__Exercise__
Restate, word for word, the lines from the opening line of the data through the line containing "CrN2 (space group", both included, and nothing else.

[Data for the task — start]

Computed values

Al3As2CuSe2 (P-4m2) was studied in r²SCAN, where its atomic volume equals 22.2 Å³ per atom.
Cs2Pt3Se4 (Fmmm) was studied in r²SCAN, where its net spin moment equals 0.00 Bohr magnetons per atom.
Within DD-r2SCANH with spin-orbit coupling, K2Pd3S4 (Fddd) is found to have a lowest direct band-to-band transition energy minus band gap in DD-r2SCANH of 0.05 eV.
Within r2SCAN+rVV10, AsCuGeSe (Pca21) is found to have a net spin moment of 0.00 Bohr magnetons per atom.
Ag8Hg3RhSn4Te8Se8 (space group C2) by r2SCAN+rVV10 → ρ_calc 6.45 g/cm³, energy above the lowest-energy combination of other phases 104 meV per atom, atomization energy per atom 2.95 eV/atom, DOS at the Fermi level 0.10 per eV per atom
CrN2 (space group P63/mmc), (10-10) surface, no spin by r2SCAN → surface energy γ 3.10 J/m^2
Y3SbS6 (space group R-3) by r2SCAN+rVV10 → ρ_calc 3.81 g/cm³, energy above the lowest-energy combination of other phases 60 meV per atom, atomization energy per atom 5.26 eV/atom
tetragonal GeV2O6 (space group P42/mnm, tetragonal) by r2SCAN+U → E_form -2.28 eV/atom
tetragonal Al8Ga2As5P5 (space group P-4m2, tetragonal), Si-on-P substitution by r2SCAN, against HSE06's band edges → deepest defect level measured from the nearest band edge 0.36 eV, acceptor transition level relative to the valence band maximum 0.36 eV, classical barrier for nonradiative carrier capture 3.44 eV, peak position of the acceptor luminescence band 1.34 eV
monoclinic InSrNaO3 (space group C2/m, monoclinic) by r2SCAN → net magnetic moment μ 0.00 μ_B/atom
tetragonal AlGeSbO6 (space group P42nm, tetragonal) by r2SCAN → high-frequency dielectric constant ε∞ (r2SCAN) 3.79
karrooite (Ti2MgO5) (space group Cmcm, orthorhombic), neutral O vacancy by r2SCAN (remark: unsure) → change in total cell magnetization due to one vacancy 0.00 Bohr magnetons
monoclinic HgGeSiO5 (space group C2/c, monoclinic), (0 0 1) surface by r2SCAN → surface energy γ 0.84 J/m^2
rhombohedral AlF3 (space group R-3, rhombohedral), face: (0 0 1) by r2SCAN → area-averaged γ of the equilibrium crystal shape (ECS) 0.63 J/m^2, percentage area of the main crystallographic form in the equilibrium habit 61 %, Wulff shape flatness 1, degree of elongation of the equilibrium particle shape 1.13, sphericity of the Wulff shape 0.91, 5 nm particle formation energy -3.668 eV/atom
cubic Ga5Rb3As14 (space group P23, cubic) by HSE06 → computed smallest direct band-gap energy Eg,dir 0.77 eV
rhombohedral ScY3O6 (space group R-3, rhombohedral) by PBE0 → E_form -3.75 eV/atom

{"compound": "LT-zirconium molybdate", "system": "+1% uniaxial strain parallel to [001]", "method": "r2SCAN meta-GGA", "remark": "without LO-TO splitting", "highest zone-center phonon [cm⁻¹]": 1014}
{"compound": "BaCoIn₃", "space_group": "Pm-3m", "method": "DFT (PBEsol)", "remark": "without LO-TO splitting", "highest zone-center phonon [cm⁻¹]": 265}
{"compound": "MnRhPtSn", "space_group": "F-43m", "method": "DFT (PBEsol)", "remark": "without LO-TO splitting", "highest zone-center phonon [cm⁻¹]": 194}
{"compound": "InAl4Sb3As2", "space_group": "I-4m2", "method": "DFT (PBEsol)", "remark": "without LO-TO splitting", "highest zone-center phonon [cm⁻¹]": 344}
{"compound": "3R-indium monoselenide", "system": "under biaxial strain of -1% in the (0001) plane", "method": "rev-vdW-DF2", "remark": "without LO-TO splitting", "highest zone-center phonon [cm⁻¹]": 221, "expt.": "unstrained InSe (gamma (layered), R3m): highest zone-centre phonon 227 cm⁻¹ (Raman)"}
{"compound": "Hf2N2Se", "space_group": "P63/mmc", "method": "r2SCAN meta-GGA", "remark": "without LO-TO splitting", "highest zone-center phonon [cm⁻¹]": 645}
{"compound": "Sc₃RhIn₂", "space_group": "P4/mmm", "method": "DFT (PBEsol)", "remark": "without LO-TO splitting", "highest zone-center phonon [cm⁻¹]": 259}
{"compound": "γ-TaNO", "system": "under biaxial strain of -1.2% in the (100) plane", "method": "r2SCAN meta-GGA", "remark": "without LO-TO splitting", "highest zone-center phonon [cm⁻¹]": 971, "expt.": "unstrained TaNO (P21/c): highest zone-centre phonon 835 cm⁻¹ (powder, Raman at ambient conditions)"}
{"compound": "RuRhPt₄Al₆", "space_group": "I4/mmm", "method": "PET-OMat-S (machine-learned potential)", "remark": "without LO-TO splitting", "highest zone-center phonon [cm⁻¹]": 355}
{"compound": "VHfTaO₆", "space_group": "P4₂nm", "method": "PET-OMat-S (machine-learned potential)", "remark": "without LO-TO splitting", "highest zone-center phonon [cm⁻¹]": 803}
{"compound": "InSnSb", "space_group": "F-43m", "system": "with the lattice vectors of InSnBi", "method": "PBEsol+D3(BJ)", "remark": "doubtful; without LO-TO splitting", "highest zone-center phonon [cm⁻¹]": 90}
{"compound": "CsRbK₂ZnP₂", "space_group": "R3m", "method": "PET-OMat-S (machine-learned potential)", "remark": "without LO-TO splitting", "highest zone-center phonon [cm⁻¹]": 398}
{"compound": "Cd₅ZnSSe₅", "space_group": "R3", "system": "under biaxial strain of +1% in the (0001) plane", "method": "PET-OMAD-S (machine-learned potential)", "remark": "without LO-TO splitting", "highest zone-center phonon [cm⁻¹]": 267}
{"compound": "ordered SnS₀.₅Te₁.₅", "space_group": "Cm", "method": "rVV10", "remark": "without LO-TO splitting", "highest zone-center phonon [cm⁻¹]": 293}
{"compound": "BeZn₅SSe₅", "space_group": "Pm", "method": "DFT (PBEsol)", "remark": "without LO-TO splitting", "highest zone-center phonon [cm⁻¹]": 479}
{"compound": "Ba₆InGaO₁₀", "space_group": "I-42m", "system": "under biaxial strain of +1.5% in the (001) plane", "method": "r2SCAN meta-GGA", "remark": "without LO-TO splitting", "highest zone-center phonon [cm⁻¹]": 625}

crystal, symmetry, functional, unit cell dimension a [Å], unit-cell edge length b [Å], unit cell dimension c [Å], measured
CsSCN, Pnma, AM05, 8.173, 6.585, 8.455, "a = 7.978, b = 6.332, c = 8.332 Å (diffraction, on the paper's own axes)"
- PbHgCdF6 in P-31c: r2SCAN shifted to the HSE06 gap ordinary-ray index of refraction at a wavelength of 589 nm 1.74, real part of the refractive index for E ∥ c at 589 nm 1.70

DFT results

## AgLi3H4Se4 (P2), on the lattice of NaLi3H4Se4
DD-r2SCANH results
theoretical minimum direct band gap: 4.427 eV

## ZrBaF6 (Fm-3m), -2.25% biaxial strain in the (110) plane
DFT (LDA) results
theoretical minimum direct band gap: 6.985 eV

## ordered AgAlS1.5Te0.5 (C2)
evGW0@r2SCAN results
theoretical minimum direct band gap: 2.916 eV

## C6H2F4O2 (P2_1/c), +3% biaxial strain in the (010) plane, other dimensions held
GLLB-SC results
theoretical minimum direct band gap: 5.267 eV

## ordered Sc0.2Al0.8N (Immm), -1.2% biaxial strain in the (001) plane
LAK results
theoretical minimum direct band gap: 2.600 eV
experiment: Sc0.2Al0.8N (wurtzite, P63mc): band gap 5.4 eV (film, optical absorption)

## SnCoMnHf (F-43m)
HISS results
theoretical minimum direct band gap: 1.904 eV
G_VRH: 139.3 GPa
VRH Young's modulus: 337.8 GPa
second-order elastic constant C11: 371.2 GPa
second-order elastic constant C12: 108.2 GPa
second-order elastic constant C44: 144.7 GPa

## AlLiS2 (I-42d)
revM06 results
theoretical minimum direct band gap: 5.942 eV

## Li3PO4 (I-42m)
r2SCANh results
theoretical minimum direct band gap: 8.483 eV
experiment: Li3PO4 (Pnma): optical gap 8.16 eV (single crystal, 293 K, optical absorption edge at K = 100 cm-1)

## ordered In0.75Ga0.25P0.75Sb0.25 (Cm), +3% uniaxial strain along [010]
r2SCAN0 results
theoretical minimum direct band gap: 1.190 eV

## SnCdAg2Te4 (I-42m), -1% uniaxial strain along [001]
M11 results
theoretical minimum direct band gap: 4.511 eV
median optical transition energy: 8.511 eV

## Ga2BPAs2 (Imm2), +2% biaxial strain in the (001) plane
GW (G₀W₀@r2SCAN) results
theoretical minimum direct band gap: 1.318 eV

## Bi2Ba5OS (P4/mmm)
DFT-PBEsol results
theoretical minimum direct band gap: 0.411 eV

## K2TeAt6 (I4/m)
DFT-HSE06 results
theoretical minimum direct band gap: 1.969 eV
hole effective mass m_h* harmonically averaged over directions: 0.644 m_e

## Ruddlesden–Popper Ta2SrK2O7, -2% uniaxial strain along [110]
DFT-PBEsol results
theoretical minimum direct band gap: 2.512 eV

## Cu3Na3P2Se2S6 (P1)
B3LYP results
theoretical minimum direct band gap: 3.299 eV

## GaAlS2Se (Cmc2_1)
rev-vdW-DF2 results
theoretical minimum direct band gap: 2.250 eV

## SnHgAg2S2Te2 (C2)
GW (G₀W₀@r2SCAN) results
theoretical minimum direct band gap: 0.375 eV

## MoH3F3 (R3m)
DFT (LDA) results
theoretical minimum direct band gap: 2.793 eV

## NOCl (Pnma), at 4 GPa
PBEsol+D3(BJ) results
theoretical minimum direct band gap: 1.786 eV

## Si13C (Imm2)
r2SCAN0 results
theoretical minimum direct band gap: 1.245 eV

## SnCa3Se4 (P4/mmm)
sX-LDA results
theoretical minimum direct band gap: 0.600 eV

## Cd3BeS4 (R-3m)
DFT-r2SCAN results
theoretical minimum direct band gap: 0.894 eV

## Hg3Zn5S6Se2 (P3m1), -0.8% biaxial strain in the (0001) plane
DFT-r2SCAN results
theoretical minimum direct band gap: 0.148 eV

## Tl2SiS3 (C2/m), on the lattice of Cs2SiS3
BLYP results
theoretical minimum direct band gap: 2.482 eV
experiment: unstrained Tl2SiS3 (P-1): band gap 2.6 eV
Calculated properties

A vacancy of O next to a vacancy of O in monoclinic HfO2 in P21/c (charge -3, spin 1/2, on the O site with 4 Hf at a mean 2.20 Å and the O site with 4 Hf at a mean 2.20 Å, about Ci symmetry, nucleus: Hf with 6 O at 2.07 to 2.28 Å, with the most spin, mean of 2 alike) was studied in HSE06, where its N↑ − N↓ in the atom's Voronoi cell equals 0.147 electrons, its atomic s spin population ρs (PAW sphere) equals 0.001 electrons, its p contribution to the site's PAW-sphere spin magnetisation equals 0.002 electrons and its d-projected spin magnetization within the atom's PAW sphere equals 0.106 electrons.
the vapor-phase elimination of atomic O from AsOCl to give AsCl was studied in CCSD(T)//ωB97X-D3(BJ) (remark: not checked against measurements), where its bond dissociation energy (BDE) at 0 K equals 5.24 eV.
An O atom (bonded to 1 In and 2 Zn; 3.35 Å from the defect) at an O vacancy holding one H (charge +1; as H on metal; the missing O was bonded to 3 In; nearest metals In at 2.1 Å, In at 2.2 Å, In at 2.4 Å, In at 3.1 Å and In at 3.2 Å) in amorphous In-Ga-Zn oxide (In:Ga:Zn = 4:2:3) was studied in HSE06 on r²SCAN geometries (remark: such values missed their lab check; a learned potential made the glass), where its NQCC C_Q for ¹⁷O equals 5.97 MHz.
Within B3LYP-D4/C-PCM, the second transition state in the aqueous cleavage of the Si-H bond of Si(OSiH3)(SiH3)(OH)-H (a cluster model of silicon with oxygen) by F⁻ (3 further explicit waters, etchant at 1 mol/L, associative path; at this point: Si-H breaks and 2 H transfers) is found to have a length of the Si–H bond to the leaving group of 2.239 Å and a magnitude of the imaginary vibrational frequency of 1226 cm-1.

Within DD-r2SCAN, the point defect Bi(In) in bixbyite indium(III) oxide (Ia-3, cubic) (on the In site with 6 O neighbours at a mean 2.19 Å, net spin 0 μB at charge +2 and 1 μB at charge +1, in a metastable form at charge +2) (remark: the host also self-traps holes; from an extrapolated curve; such barriers missed their lab check, and real ones can be far lower) is found to have a Marcus-theory energy barrier to hole capture, initial charge +1 of 0.32 eV.
The point defect Vac(Ge) in diamond-cubic germanium (Fd-3m, cubic) (net spin 2 μB at charge -2 and 1 μB at charge -3) was studied in DFT-HSE06 (remark: the spin is unsure; such barriers missed their lab check, and real ones can be far lower), where its electron capture barrier from Marcus theory (initial charge state -2) equals 0.10 eV and its Marcus-theory energy barrier to hole capture, initial charge -3 equals 1.26 eV.
Within DFT-HSE06, Ru on Al's site in alpha-Al2O3 (R-3c) (net spin 0 μB at charge -1 and 1 μB at charge -2) (remark: one charge is never the lowest (negative U); from an extrapolated curve; such barriers missed their lab check, and real ones can be far lower) is found to have an electron capture barrier from Marcus theory (initial charge state -1) of 0.29 eV.
Within DFT-r2SCAN, Ni on Si's site in diamond cubic Si (Fd-3m) (net spin 0 μB at charge 0 and 1 μB at charge -1) (remark: the spin is unsure; the carrier changes its orbital on the way; such barriers missed their lab check, and real ones can be far lower) is found to have an electron capture barrier from Marcus theory (initial charge state 0) of 0.08 eV.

With PBEsol, we obtain for the (100) Ga2IrLa5 surface (Pbam, orthorhombic) (19.8 Å film) a mean density of states in a window of roughly ±0.2 eV centred on EF of 1.100 states/eV per atom.
Calculations on the (11-20) AuNiPd2 surface (R-3m, rhombohedral) (4.1 Å film) with r²SCAN+rVV10 yield a mean density of states in a window of roughly ±0.2 eV centred on EF of 0.663 states/eV per atom, a spin polarisation near the Fermi level of -51.76 % and a largest on-site spin moment of 1.200 μB.
Calculations on the (100) FeRuSi surface (Cmcm, orthorhombic) (7.6 Å film) with PBEsol yield a mean density of states in a window of roughly ±0.2 eV centred on EF of 0.962 states/eV per atom, a spin polarisation near the Fermi level of -34.70 % and a largest on-site spin moment of 2.393 μB.
Calculations on a (10-10)-oriented film of Zn3RhCa2 (about 9 Å thick (on the ordered crystal's own axes), with Ba for the outermost Ca) with optB88-vdW yield a mean density of states in a window of roughly ±0.2 eV centred on EF of 0.600 states/eV per atom.
Calculations on the (001) RhTa surface (P2/m, monoclinic) (4.5 Å film) with r²SCAN yield a mean density of states in a window of roughly ±0.2 eV centred on EF of 1.161 states/eV per atom.
With PBEsol, we obtain for the (11-20) InPdPtLa surface (P-6m2, hexagonal) (9.2 Å film) a mean density of states in a window of roughly ±0.2 eV centred on EF of 0.550 states/eV per atom.
With HSE06, we obtain for the (100) Au3Ge2 surface (P-1, triclinic) (4.9 Å film) (remark: doubtful) a mean density of states in a window of roughly ±0.2 eV centred on EF of 0.394 states/eV per atom.
With r²SCAN, we obtain for the (100) surface of Y8IrZn2 (C2/m) (8.4 Å film) a mean density of states in a window of roughly ±0.2 eV centred on EF of 1.116 states/eV per atom.
With r²SCAN, we obtain for Ga4Mn2Y (I4/mmm, tetragonal) a mean density of states in a window of roughly ±0.2 eV centred on EF of 0.482 states/eV per atom, a spin polarisation near the Fermi level of -21.26 % and a largest on-site spin moment of 3.563 μB.
Calculations on the (010) SnAu2In2 surface (P21/m, monoclinic) (7.1 Å film) with r²SCAN+SOC yield a mean density of states in a window of roughly ±0.2 eV centred on EF of 0.516 states/eV per atom.
Calculations on the (100) surface of Nb2MoGa2 (P4/mbm) (6.7 Å film) with MVS yield a mean density of states in a window of roughly ±0.2 eV centred on EF of 0.769 states/eV per atom.
Calculations on CuNiLaSi2 (P4/nmm, tetragonal) with PBEsol yield a mean density of states in a window of roughly ±0.2 eV centred on EF of 0.390 states/eV per atom, a Voigt–Reuss–Hill shear modulus of 74.98 GPa, an E_VRH of 188.4 GPa, an elastic stiffness c11 of 234.8 GPa, an elastic stiffness c12 of 53.79 GPa and an elastic stiffness c13 of 95.24 GPa.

{"compound": "InHg₂AgS₄(010) surface", "space_group": "No. 8", "system": "film 6.2 angstroms in thickness", "method": "HSEsol", "IP [eV]": 6.15}
{"compound": "CuMoTi₆", "space_group": "No. 139", "method": "MACE-MPA-0 (machine-learned potential)", "V/N [Å3/atom]": 15.9}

Calculated properties

Within HSE06 ΔSCF on r2SCAN+rVV10 geometries, a surface Al atom (bonded to 5 O, and to O of the adsorbate; 1.9 Å below the adsorbate-free surface's top heavy atom) beside intact adsorbed acetone on am-Al₂O₃ with a surface OH concentration of 7.2 per nm² (coverage 0.90 per nm²) (remark: one small patch, and a learned potential made the glass; the surface is metastable, as it has a lower form) is found to have an Al 2p3/2 core-level shift with respect to the substrate line of 0.71 eV.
First-principles data

- CF3/Cu(111), clean surface, associative (non-dissociative) adsorption at 1.14 nm⁻²: vdW-DF2 shortest bond from adsorbate C to surface Cu 2.03 Å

r2SCAN meta-GGA predicts that O substituting for B in AlB2-type YB2 in P6/mmm (1 in 16) has a lattice constant a of 3.330 Å, a lattice constant c of 3.828 Å, a mean distance from the doped site to its 3 nearest neighbours of 2.167 Å and a change in volume per atom of 0.752 %.
LC-ωPBE gives KSn2Se4 in Cm a computed band gap of 6.72 eV.
MS1 gives a neutral Zr vacancy (Vac_Zr) (next to 5 Ni, 7 V and 4 Zr) in ZrVNi in Amm2 (simulation box of 36 atoms) a density of states within about 0.4 eV of the Fermi level of 1.135 states/eV per atom.
DFT-LDA predicts that a substitutional P impurity at the As site (P_As) (8-fold site) in Ca6As3O2 in Fmmm (site fraction 1/9) (remark: doubtful: it includes the strain energy of another functional's geometry) has a substitution energy of 0.10 eV.
HSE06 hybrid DFT predicts that a (11-20)-oriented Ba2Pt6GeAs surface in R-3m (10.0 Å thick film) (remark: doubtful: it includes the strain energy of another functional's geometry) has a surface energy of 0.85 J/m2.
DFT (PBEsol) gives Cr2Rh3Pt4 in C2/m (remark: not the ground state) a computed band gap of 0.00 eV.
HSE06 hybrid DFT gives a substitutional S impurity at the Cl site (S_Cl) in a sheet of Y2GeCl2 (site fraction 1/14) a computed widest gap near the Fermi level of 0.460 eV and a computed gap between filled and empty levels of 0.000 eV.
r2SCAN+rVV10 predicts that a (100)-oriented Cd2Hg2ZnSe5 surface in I-4m2 (6.4 Å thick film) has an electron affinity of 4.38 eV.
HSE12 predicts that MnCr2GeS6 in R3 has a computed gap between filled and empty levels of 1.464 eV and a largest spin moment on one atom of 4.489 μB.
r2SCAN+rVV10 gives a (101)-oriented Ti4IrCo surface in P4/mmm (11.5 Å thick film) a density of states within about 0.2 eV of the Fermi level of 0.708 states/eV per atom, a spin polarisation near the Fermi level of 1.05 % and a largest spin moment on one atom of 1.283 μB.
mBEEF gives a neutral Ag vacancy (V_Ag) (next to 7 Ag, 2 Au and 3 Pd) in PdAuAg4 in C2/m (simulation box of 36 atoms) a density of states within about 0.4 eV of the Fermi level of 0.270 states/eV per atom.
HSE06 hybrid DFT gives Br substituting for O (2-fold site) in wolframite-type InVO4 in P2/c (1 in 16) a substitution energy of 1.82 eV.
Calculated properties

PBEsol gives ScVIr6 [P4/mmm] a cell volume per atom of 14.2 Å^3/atom.

HSE06 gives AlAg$_{2}$Ti$_{3}$ [No. 123] a cell volume per atom of 16.6 Å^3/atom.

r2SCAN gives ZnTa$_{2}$ [No. 69] ([010] axis strained uniaxially by -1%) a cell volume per atom of 16.8 Å^3/atom.

PET-OMat-S (machine-learned potential) gives MgAuP [P63/mmc] (at 8 GPa) a cell volume per atom of 17.0 Å^3/atom.

PBEsol gives Al$_{3}$In$_{2}$N$_{3}$P$_{2}$ [No. 160] ([0001] axis strained uniaxially by +1.5%) a cell volume per atom of 15.9 Å^3/atom.

HSE06 predicts that Zn$_{2}$BeMgO$_{4}$ [No. 121] has a cell volume per atom of 10.4 Å^3/atom.

MACE-MPA-0 (machine-learned potential) predicts that FeRh [No. 141] has a cell volume per atom of 13.3 Å^3/atom. Experiment gives FeRh (Pm-3m) a volume of 13.41 Å³/atom (diffraction).

PBEsol predicts that NbIrSi [P-62m] has a cell volume per atom of 14.7 Å^3/atom. As measured, NbIrSi (Pnma) has a volume of 14.76 Å³/atom (diffraction).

[Data for the task — finish]

__Answer space__
Computed values

Al3As2CuSe2 (P-4m2) was studied in r²SCAN, where its atomic volume equals 22.2 Å³ per atom.
Cs2Pt3Se4 (Fmmm) was studied in r²SCAN, where its net spin moment equals 0.00 Bohr magnetons per atom.
Within DD-r2SCANH with spin-orbit coupling, K2Pd3S4 (Fddd) is found to have a lowest direct band-to-band transition energy minus band gap in DD-r2SCANH of 0.05 eV.
Within r2SCAN+rVV10, AsCuGeSe (Pca21) is found to have a net spin moment of 0.00 Bohr magnetons per atom.
Ag8Hg3RhSn4Te8Se8 (space group C2) by r2SCAN+rVV10 → ρ_calc 6.45 g/cm³, energy above the lowest-energy combination of other phases 104 meV per atom, atomization energy per atom 2.95 eV/atom, DOS at the Fermi level 0.10 per eV per atom
CrN2 (space group P63/mmc), (10-10) surface, no spin by r2SCAN → surface energy γ 3.10 J/m^2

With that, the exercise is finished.